Q: Can I fry the shells instead of baking them?
Yes! If you want a more traditional cannoli shell, you can deep-fry them in oil until golden. But baking keeps things lighter and easier.

Q: Can I make this recipe without cannoli forms?
If you don’t own cannoli tubes, you can improvise by wrapping the dough around rolled-up aluminum foil cylinders.

Q: Can I use homemade pie dough?
Absolutely. A buttery homemade pie crust will make the shells even more flavorful.

Q: What can I substitute for marshmallow fluff?
If you don’t have fluff, you can use melted marshmallows or even a meringue-style frosting for a similar effect.

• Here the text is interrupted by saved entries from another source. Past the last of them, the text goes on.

Estimates, from a fitted model

# ML-estimated band-gap energy [eV]; ML-estimated volume per atom [Å^3]
FeOF2 2.06 11.68
Pb2LiAsO4 3.09 16.44
SnSrCu2Se4 (I-42m) 1.55 25.1
erbium aluminate 7.85 10.07
In2CuS3I 1.68 25.5
Li6Rb3BrO10 3.24 13.84
Tb0.8Ce0.2Cu3Te3 0.36 23.3
strontium nitride 0.99 22.8
Tl3.4Y0.6PbTe3 0.49 32.4
RbErCaSe3 3.10 28.9
KNd0.03Dy0.97S2 3.79 25.9
Mn0.3Mg0.7Se 3.19 22.6
KTmSe2 3.22 28.0
BiVO3 0.88 12.05
MgSmAsO 2.00 18.79
LaSb(SeO3)3 4.26 15.02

Learned estimates of DFT results (not simulated directly):

## RhSbSe [P213]
ML-r²SCAN+rVV10 results
mass density: 8.47 g/cm^3

## Rb2Li8Ca7Y54F8 [P4mm]
ML-r²SCAN+rVV10 results
mass density: 3.97 g/cm^3

## LaSiSnGeF8 [Pnma]
ML-DFT-r2SCAN results
mass density: 4.36 g/cm^3

## KSbTe2 [C2/c]
ML-vdW-DF3-opt2 results
mass density: 4.61 g/cm^3

## Mg2(OH)3F [Pnma]
ML-DFT-r2SCAN results
mass density: 2.47 g/cm^3

## Sb7Rh14F54 [R3m]
ML-r²SCAN+U results
mass density: 5.11 g/cm^3

## SrIn2AsPd7Pt3 [F-43m]
ML-DFT-r2SCAN results
mass density: 12.0 g/cm^3

## Rb6TlZnNb3Te12 [P-1]
ML-r²SCAN+rVV10 results
mass density: 4.66 g/cm^3

## Ce2CuAl [Pbcn]
ML-DFT-r2SCAN results
mass density: 6.51 g/cm^3

## RhBS3 [R-3c]
ML-r²SCAN+rVV10 results
mass density: 4.42 g/cm^3

## Cu2Mn5Ge3 [P3m1]
ML-DFT-r2SCAN results
mass density: 7.05 g/cm^3

## YMn3GeB2 [Pm]
ML-DFT-r2SCAN results
mass density: 6.22 g/cm^3

## Ba6Mg2MnThMo2O18 [Immm]
ML-r²SCAN+U results
mass density: 6.59 g/cm^3

## CoTi3O6 [P-31c]
ML-DFT-r2SCAN results
mass density: 4.73 g/cm^3

## GeMgS3 [Pc]
ML-DFT-HSE06 results
mass density: 2.63 g/cm^3

## La3Pd7Ge4 [C2/m]
ML-DFT-r2SCAN results
mass density: 8.97 g/cm^3

## KNdCuO3 [C2/m]
ML-DFT-r2SCAN results
mass density: 5.48 g/cm^3

## Hf3MgV4Tc2Rh4 [R3m]
ML-DFT-r2SCAN results
mass density: 10.6 g/cm^3

## CdNiF6 [C2/m]
ML-DFT-r2SCAN results
mass density: 4.71 g/cm^3

## C2H10O3S [P21/c]
ML-r²SCAN+rVV10 results
mass density: 1.44 g/cm^3

## Fe3Cr2Nb(AsO4)6 [P1]
ML-r²SCAN+U results
mass density: 4.29 g/cm^3

## ScPdRhSb2 [I-4m2]
ML-DFT-r2SCAN results
mass density: 8.07 g/cm^3

## HfTi5Ge6Sb5Te [P4mm]
ML-DFT-r2SCAN results
mass density: 7.64 g/cm^3

## Sr2Ca2Co3FeO12 [Pm]
ML-r²SCAN+U results
mass density: 5.21 g/cm^3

 Why You’ll Love This Recipe

  • Combines two classic desserts: cannoli + lemon meringue pie
  • Baked, not fried → lighter and easier to prepare
  • Refreshing, tangy, and perfect for summer entertaining
  • Gorgeous presentation with minimal effort

 Final Thoughts

These Lemon Meringue Pie Cannolis are a true summer showstopper. They bring together the sunny flavor of lemon, the sweetness of marshmallow, and the light creaminess of whipped topping, all inside a crisp and golden shell. Whether you’re making them for a party, a holiday, or just to satisfy your sweet tooth, they’re guaranteed to disappear quickly.

Take the time to prepare them ahead, keep the filling chilled, and pipe right before serving for the best results. Every bite will remind you of sunshine, summer breezes, and the simple joy of homemade desserts.